__Your assignment__
Please write out the data exactly, line by line.

* * *

Simulation summary

crystal; space group; system; experiment; functional; result
CuSiSbS; R3m, #160; -; -; PBE0; "calculated smallest direct gap 2.376 eV; median energy of the optical transitions 5.207 eV"
tin silicide SnSi7; R-3m, #166; -; -; GFN1-xTB (tight binding); density of states within about 0.4 eV of the Fermi level 0.286 states/eV per atom
C20H8Cl4N2; P21/c; at 1 GPa; -; HISS; calculated smallest direct gap 0.992 eV
Ge7S2SeTe4; R3m, #160; under biaxial strain of -0.8% in the (0001) plane; -; SevenNet-l3i5 (machine-learned potential); volume 25.6 Å³/atom
vanadium telluride V5Te2; I4/mmm, #139; -; -; rev-vdW-DF2; formation energy -0.11 eV/atom
SO2; Fdd2; -; SO2 (Aea2): volume = 18.45 Å³/atom (143 K, diffraction); PET-OMAD-S (machine-learned potential); volume 22.3 Å³/atom
ThSF2; Pmmn, #59; -; -; DFT-r2SCAN; "lattice constant a 4.117 Å; lattice constant b 5.261 Å; lattice constant c 5.996 Å; density 7.724 g/cm³; mean distance to the nearest neighbour 2.555 Å"
ruthenium cobalt nickel silicide RuCoNi2Si8; R-3m, #166; uniaxial [1-100] strain of -3%; -; DFT-PBEsol; "lattice constant a 3.737 Å; lattice constant c 38.23 Å; density 5.295 g/cm³; mean distance to the nearest neighbour 2.308 Å; shortest distance from Ni to its first shell of neighbours 2.306 Å; longest distance from Ni to its first shell of neighbours 2.348 Å"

* * *

__Response for this exercise__
Simulation summary

crystal; space group; system; experiment; functional; result
CuSiSbS; R3m, #160; -; -; PBE0; "calculated smallest direct gap 2.376 eV; median energy of the optical transitions 5.207 eV"
tin silicide SnSi7; R-3m, #166; -; -; GFN1-xTB (tight binding); density of states within about 0.4 eV of the Fermi level 0.286 states/eV per atom
C20H8Cl4N2; P21/c; at 1 GPa; -; HISS; calculated smallest direct gap 0.992 eV
Ge7S2SeTe4; R3m, #160; under biaxial strain of -0.8% in the (0001) plane; -; SevenNet-l3i5 (machine-learned potential); volume 25.6 Å³/atom
vanadium telluride V5Te2; I4/mmm, #139; -; -; rev-vdW-DF2; formation energy -0.11 eV/atom
SO2; Fdd2; -; SO2 (Aea2): volume = 18.45 Å³/atom (143 K, diffraction); PET-OMAD-S (machine-learned potential); volume 22.3 Å³/atom
ThSF2; Pmmn, #59; -; -; DFT-r2SCAN; "lattice constant a 4.117 Å; lattice constant b 5.261 Å; lattice constant c 5.996 Å; density 7.724 g/cm³; mean distance to the nearest neighbour 2.555 Å"
ruthenium cobalt nickel silicide RuCoNi2Si8; R-3m, #166; uniaxial [1-100] strain of -3%; -; DFT-PBEsol; "lattice constant a 3.737 Å; lattice constant c 38.23 Å; density 5.295 g/cm³; mean distance to the nearest neighbour 2.308 Å; shortest distance from Ni to its first shell of neighbours 2.306 Å; longest distance from Ni to its first shell of neighbours 2.348 Å"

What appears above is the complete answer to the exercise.